From the email thread about the patch, list every person the writer asks by name to say whether their concerns were addressed.

[[ SOURCE PASSAGE open ]]

Michael had the following concern:-
We should also care about empty values in schema_name
and table_name. Which I believe I have addressed in v3
patch.

Robert had the following concern:-
Regarding error message and single patch for this. Which I
believe I have addressed in v4 patch.

Tom, Ashutosh, Michael, Robert please let me know if I was
able to address your concerns or if you feel differently.

Assuming Tom, Ashutosh, Michael and Robert feel as though
I have addressed the concerns mentioned above, does anybody
have any additional feedback or concerns with this patch? If not,
I would request we move to commit phase.
Thank you!


Regards,
Nishant Sharma (EDB).
On Thu, Dec 19, 2024 at 7:08 AM Nishant Sharma
<nishant.sharma@enterprisedb.com> wrote:
> Thanks Robert for your response and the review comments!
>
> I have addressed both your suggestions, by changing the error
> message and merging both the patches to one.
>
> PFA, patch set v4.

Cool. I don't want to commit this right before my vacation but I'll
look into it in the new year if nobody beats me to it.

--
Robert Haas
EDB: http://www.enterprisedb.com



On Thu, Dec 19, 2024 at 8:29 AM Robert Haas <robertmhaas@gmail.com> wrote:
> Cool. I don't want to commit this right before my vacation but I'll
> look into it in the new year if nobody beats me to it.

[[ SOURCE PASSAGE closed ]]
[[ STUDY MATERIAL open ]]

Relaxed surfaces of NdCoSi (P213)

Miller indices refer to the conventional cell with roughly a = 6.1 Å. A slab's termination, or an adsorbate's site, needn't be the most stable one. Unless it was free, the lattice is the bulk crystal's, which may come from another functional.

A (110) slab (12 Co, 12 Nd and 12 Si atoms), relaxed in r2SCAN+rVV10 with the first 14 atoms held:
36
Lattice="6.0863 0 0 0 8.6073 0 0 0 28.1565" pbc="T T F"
Nd 3.901 6.455 11.789
Nd 0.858 4.304 12.064
Nd 2.185 0.939 13.002
Si 3.996 3.5 13.002
Co 0.469 7.119 13.002
Co 5.617 2.152 13.666
Si 5.133 0 13.806
Si 2.09 6.455 14.35
Co 2.574 4.304 14.491
Si 0.953 2.956 15.154
Nd 5.228 5.517 15.154
Co 3.512 7.944 15.154
Nd 3.901 2.152 16.093
Nd 0.858 0 16.367
Nd 0.972 0.345 7.971
Si 3.937 7.824 8.662
Nd 2.197 5.183 8.763
Co 5.738 6.748 9.155
Co 0.302 2.796 9.371
Si 5.231 4.659 9.391
Si 2.296 2.235 10.036
Co 2.434 8.594 10.046
Nd 5.134 1.101 10.849
Co 3.813 3.68 10.757
Si 0.909 7.216 10.88
Nd 2.091 5.354 17.308
Si 3.952 7.847 17.276
Co 0.77 2.775 17.4
Si 5.339 4.22 18.12
Co 5.478 6.469 18.111
Si 2.188 1.796 18.766
Co 3.345 3.66 18.785
Co 2.695 8.315 19.002
Nd 5.24 1.273 19.394
Si 0.894 7.239 19.494
Nd 4.015 6.11 20.186

A (210) slab (16 Co, 16 Nd and 16 Si atoms), relaxed in r2SCAN+rVV10 with the first 22 atoms held:
48
Lattice="6.0863 0 0 0 13.6093 0 0 0 25.9879" pbc="T T F"
Co 2.574 1.571 11.004
Si 0.953 0.082 11.207
Nd 2.185 7.015 11.249
Nd 0.858 10.504 11.423
Si 2.09 3.657 11.551
Si 5.133 5.87 11.715
Nd 3.901 12.632 11.843
Nd 5.228 2.512 12.017
Si 3.996 9.444 12.059
Co 5.617 7.956 12.262
Co 3.512 4.814 12.784
Co 0.469 12.878 13.204
Co 2.574 9.736 13.726
Si 0.953 8.248 13.929
Nd 2.185 1.571 13.971
Nd 0.858 5.06 14.145
Si 2.09 11.822 14.273
Si 5.133 0.426 14.437
Nd 3.901 7.188 14.565
Nd 5.228 10.677 14.739
Si 3.996 4.001 14.781
Co 5.617 2.512 14.984
Co 0.488 9.955 7.98
Si 0.883 5.414 8.532
Co 2.341 7.026 8.502
Nd 2.247 12.263 8.535
Nd 0.946 2.18 8.868
Si 2.275 9.178 8.891
Si 5.293 11.406 8.974
Nd 3.867 4.477 9.206
Nd 5.245 7.965 9.249
Si 3.981 1.308 9.278
Co 5.64 13.491 9.528
Co 3.66 10.381 10.079
Co 0.358 4.585 10.465
Co 3.402 13.108 15.523
Co 0.617 7.311 15.909
Co 2.597 4.201 16.46
Si 0.938 2.775 16.71
Nd 2.202 9.728 16.739
Nd 0.824 13.215 16.782
Si 2.249 6.286 17.014
Nd 3.989 1.903 17.12
Si 5.318 8.514 17.097
Nd 5.29 5.429 17.453
Co 5.384 10.666 17.486
Si 3.926 12.278 17.456
Co 3.531 7.737 18.008

A (211) slab (20 Co, 20 Nd and 20 Si atoms), relaxed in r2SCAN+rVV10 with the first 21 atoms held:
60
Lattice="8.6073 0 0 0 10.5417 0 0 0 28.1026" pbc="T T F"
Si 0.804 4.064 11.882
Co 4.967 2.028 12.729
Nd 7.669 10.046 12.888
Si 5.652 7.578 13.125
Si 4.304 4.064 13.275
Nd 2.152 1.486 13.589
Co 2.152 4.458 13.589
Si 2.152 8.891 13.589
Nd 0 6.533 13.747
Co 5.792 5.542 13.972
Nd 7.394 3.019 14.131
Co 4.304 9.056 14.065
Si 5.107 0.55 14.367
Co 0.663 9.056 15.214
Nd 3.365 6.533 15.373
Si 1.348 4.064 15.609
Si 0 0.55 15.759
Co 6.455 0.945 16.074
Si 6.455 5.377 16.074
Nd 6.455 8.514 16.074
Nd 4.304 3.019 16.232
Co 4.841 9.114 8.082
Nd 0 3.145 8.215
Si 5.428 4.097 8.324
Si 4.393 0.714 8.476
Si 2.326 5.48 8.728
Nd 2.408 8.699 8.664
Co 4.398 5.898 8.838
Co 2.174 1.016 8.879
Co 6.041 2.168 9.071
Nd 7.305 10.083 9.187
Si 5.42 7.671 9.597
Co 0.669 5.138 10.019
Nd 3.264 2.991 10.321
Si 0.135 7.213 10.578
Si 1.268 0.426 10.736
Co 8.599 2.266 10.801
Nd 6.5 5.012 10.985
Si 6.451 1.864 11.179
Co 6.801 8.064 11.256
Nd 4.289 10.07 11.379
Co 1.258 8.899 11.478
Nd 3.12 6.498 11.645
Co 1.405 2.052 16.536
Co 0.009 5.524 16.627
Nd 3.055 10.058 16.607
Si 0.753 7.59 16.889
Co 4.975 5.563 17.736
Nd 7.698 3.034 17.836
Si 5.63 0.687 18.073
Si 4.208 7.567 18.335
Si 2.173 1.847 18.589
Nd 2.277 5.072 18.573
Co 2.068 8.094 18.58
Co 5.835 9.071 18.554
Nd 0.042 10.046 18.619
Nd 7.195 6.586 19.016
Co 4.268 2.052 19.08
Si 5.167 4.016 19.252
Nd 3.811 9.942 20.099

A (221) slab (24 Co, 24 Nd and 24 Si atoms), relaxed in r2SCAN+rVV10 with the first 27 atoms held:
72
Lattice="8.6073 0 0 4.3036 12.9109 0 0 0 27.5312" pbc="T T F"
Co 4.967 7.615 11.656
Si 5.107 1.616 11.818
Nd 4.304 4.708 11.915
Nd 7.394 9.233 12.228
Si 6.455 12.28 12.453
Co 1.489 4.029 12.671
Nd 10.759 7.669 12.671
Co 8.607 12.69 12.747
Si 9.955 10.941 12.832
Si 8.607 2.42 12.954
Co 6.455 2.923 12.983
Nd 7.669 5.647 13.243
Co 0.663 0.442 13.685
Si 5.107 7.354 13.846
Nd 4.304 10.446 13.944
Nd 3.091 2.06 14.257
Si 2.152 5.107 14.482
Nd 6.455 0.496 14.7
Co 10.096 9.767 14.699
Co 4.304 5.517 14.776
Si 5.652 3.768 14.861
Si 8.607 8.158 14.983
Co 6.455 8.661 15.012
Nd 7.669 11.385 15.271
Co 9.271 6.18 15.714
Si 0.804 0.181 15.875
Nd 8.607 3.273 15.973
Si 9.497 2.943 7.991
Nd 8.525 6.115 8.1
Nd 11.653 10.792 8.38
Si 6.459 0.784 8.518
Co 8.619 1.086 8.57
Co 5.726 5.445 8.707
Nd 6.44 9.176 8.801
Si 5.643 12.319 8.808
Si 4.171 3.821 8.866
Co 2.05 4.481 8.892
Nd 3.441 7.031 9.248
Si 9.407 8.88 9.583
Co 4.991 1.932 9.665
Nd 8.63 12.045 10.04
Nd 7.274 3.438 10.091
Si 6.442 6.585 10.401
Co 8.621 7.034 10.548
Nd 2.154 1.936 10.592
Co 5.826 11.128 10.626
Si 9.914 5.211 10.837
Si 4.259 9.581 10.908
Co 10.721 10.118 10.876
Nd 11.984 12.849 11.279
Nd 3.118 7.769 16.238
Nd 6.481 6.297 16.539
Si 10.762 10.802 16.556
Co 5.785 2.68 16.772
Si 5.695 9.581 16.894
Co 4.275 11.293 16.892
Si 4.316 1.071 17.135
Co 2.123 1.407 17.144
Nd 3.39 4.223 17.505
Co 9.116 11.865 17.555
Si 9.24 5.889 17.921
Nd 8.613 8.903 17.944
Nd 7.225 0.654 18.249
Si 6.577 3.808 18.421
Co 2.549 6.918 18.666
Co 6.023 8.36 18.711
Nd 6.565 12.089 18.66
Si 1.167 2.405 18.792
Co 8.59 4.179 19.099
Co 6.758 5.933 19.079
Si 4.668 6.665 19.172
Nd 3.716 9.541 19.207

A (311) slab (24 Co, 24 Nd and 24 Si atoms), relaxed in r2SCAN+rVV10 with the first 28 atoms held:
72
Lattice="8.6073 0 0 4.3036 14.2736 0 0 0 26.5305" pbc="T T F"
Co 9.271 4.093 11.43
Co 5.792 11.23 11.43
Nd 8.607 12.244 11.382
Si 6.455 0.321 11.636
Co 8.607 0.4 12.134
Nd 6.455 3.409 12.182
Si 8.607 6.003 12.322
Co 6.455 6.337 12.7
Si 0.804 2.353 12.786
Si 9.955 9.49 12.786
Nd 3.091 4.825 12.983
Nd 11.972 11.961 12.983
Nd 4.304 8.352 13.217
Co 4.967 0.2 13.265
Co 10.096 7.337 13.265
Si 6.455 10.701 13.471
Co 8.607 10.781 13.969
Nd 6.455 13.79 14.017
Si 4.304 2.11 14.157
Co 2.152 2.444 14.535
Si 5.652 5.597 14.621
Si 9.411 12.734 14.621
Nd 7.394 0.932 14.818
Nd 7.669 8.069 14.818
Co 5.792 3.444 15.1
Nd 8.607 4.459 15.052
Co 4.967 10.581 15.1
Si 2.152 6.809 15.306
Si 6.374 7.832 8.147
Nd 6.487 10.839 8.346
Co 8.696 11.963 8.469
Co 8.429 8.2 8.643
Si 8.772 14.17 8.64
Si 5.599 2.985 9.226
Si 9.516 10.064 9.198
Co 6.866 13.377 9.305
Nd 7.563 5.404 9.414
Nd 11.575 12.482 9.363
Co 6.064 0.952 9.583
Co 4.817 7.842 9.596
Nd 8.756 1.634 9.682
Si 2.179 4.214 9.896
Co 4.31 4.511 10.006
Nd 10.751 7.318 10.27
Si 4.43 9.805 10.481
Co 10.908 10.201 10.915
Si 5.098 6.256 11.037
Si 5.586 13.371 11.014
Nd 3.405 1.586 11.094
Nd 7.396 8.642 11.154
Nd 10.774 9.897 15.81
Co 4.282 6.812 15.856
Si 4.28 12.501 15.936
Si 1.434 1.621 16.44
Si 5.051 8.787 16.423
Co 10.763 13.015 16.366
Nd 3.407 4.146 16.6
Nd 7.513 11.302 16.73
Nd 4.382 0.558 16.849
Co 5.836 13.695 16.906
Co 9.299 6.65 16.976
Si 6.485 2.908 17.136
Co 8.634 2.947 17.521
Nd 6.589 6.112 17.701
Si 8.609 8.584 17.879
Co 6.433 8.995 18.054
Si 9.476 4.845 18.164
Si 10.182 12.198 18.282
Nd 8.091 0.382 18.351
Nd 2.891 7.523 18.385
Co 10.217 10.017 18.465
Nd 4.42 10.985 18.495

A (310) slab (24 Co, 24 Nd and 24 Si atoms), relaxed in r2SCAN+rVV10 with the first 31 atoms held:
72
Lattice="6.0863 0 0 0 19.2465 0 0 0 27.6109" pbc="T T F"
Nd 0.858 7.156 11.609
Si 0.953 10.342 11.846
Co 0.469 15.028 11.783
Co 2.574 11.845 11.856
Co 5.617 4.515 12.08
Si 3.996 6.017 12.089
Co 3.512 1.331 12.152
Nd 3.901 9.203 12.326
Si 2.09 13.832 12.692
Nd 2.185 17.199 12.869
Nd 5.228 12.633 12.991
Si 5.133 16 13.168
Nd 0.858 1.382 13.534
Co 0.469 9.254 13.708
Si 0.953 4.568 13.771
Co 2.574 6.071 13.78
Si 3.996 0.243 14.014
Co 5.617 17.988 14.005
Co 3.512 14.804 14.077
Nd 3.901 3.429 14.251
Si 2.09 8.058 14.617
Nd 2.185 11.425 14.793
Nd 5.228 6.859 14.916
Si 5.133 10.226 15.093
Nd 0.858 14.855 15.459
Co 0.469 3.48 15.633
Co 2.574 0.297 15.705
Si 0.953 18.041 15.695
Co 5.617 12.214 15.929
Si 3.996 13.716 15.939
Co 3.512 9.03 16.002
Nd 0.932 18.361 7.871
Si 0.874 2.448 8.006
Co 2.308 4.077 8.248
Co 0.414 7.083 8.24
Co 5.656 16.166 8.279
Si 4.009 17.571 8.352
Nd 3.829 1.449 8.583
Si 2.264 6.186 8.889
Nd 2.228 9.336 9.033
Nd 5.244 4.895 9.1
Si 5.268 8.472 9.368
Co 0.316 1.415 9.821
Nd 0.942 12.889 9.812
Co 2.507 17.683 9.931
Si 0.952 16.096 9.957
Co 5.674 10.461 10.141
Si 3.997 11.875 10.131
Co 3.679 7.198 10.23
Nd 3.972 15.028 10.372
Si 2.017 0.39 10.829
Nd 2.205 3.724 10.934
Nd 5.234 18.403 11.116
Si 5.134 2.545 11.242
Nd 3.936 17.007 16.16
Si 2.109 2.276 16.509
Nd 2.147 5.566 16.827
Nd 5.213 1.219 16.853
Si 5.165 4.389 17.04
Nd 0.843 9.014 17.297
Co 5.426 6.491 17.618
Co 2.602 13.508 17.625
Si 0.904 12.148 17.677
Co 0.872 17.118 17.729
Co 3.453 3.316 17.853
Si 3.897 8.017 17.893
Nd 4.014 11.179 17.949
Si 2.139 15.45 18.388
Nd 2.121 0.138 18.681
Nd 5.204 14.736 18.674
Si 5.284 17.971 18.842
Co 3.271 17.228 18.914

A (201) slab (16 Co, 16 Nd and 16 Si atoms), relaxed in r2SCAN+rVV10 with the first 22 atoms held:
48
Lattice="6.0863 0 0 0 13.6093 0 0 0 25.8991" pbc="T T F"
Si 2.09 8.592 10.826
Co 3.512 10.258 11.118
Nd 3.901 13.226 11.118
Nd 2.185 2.932 11.292
Co 5.617 4.293 11.537
Co 2.574 6.595 11.64
Nd 5.228 7.956 11.885
Co 0.469 0.629 12.059
Nd 0.858 11.271 12.059
Si 5.133 2.296 12.351
Si 0.953 5.526 12.695
Si 3.996 10.805 13.204
Si 2.09 0.426 13.548
Co 3.512 2.093 13.84
Nd 3.901 5.06 13.84
Nd 2.185 8.376 14.014
Co 5.617 9.736 14.259
Co 2.574 12.039 14.362
Nd 5.228 13.399 14.607
Nd 0.858 3.105 14.781
Co 0.469 6.073 14.781
Si 5.133 7.739 15.073
Si 3.974 13.497 8.051
Si 2.217 3.185 8.215
Co 3.549 4.898 8.484
Nd 3.877 7.795 8.508
Nd 2.111 11.08 8.638
Co 2.384 1.097 8.767
Co 5.632 12.379 8.815
Nd 5.242 2.526 9.064
Co 0.466 8.721 9.344
Nd 0.909 5.863 9.389
Si 5.112 10.399 9.597
Si 0.89 0.032 9.998
Si 4.049 5.39 10.502
Si 1.005 10.941 15.397
Si 3.933 2.69 15.901
Si 2.069 5.932 16.302
Nd 3.952 10.469 16.51
Co 3.509 7.61 16.555
Nd 2.199 0.196 16.835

[[ STUDY MATERIAL closed ]]

## WRITTEN RESPONSE
Tom, Ashutosh, Michael, Robert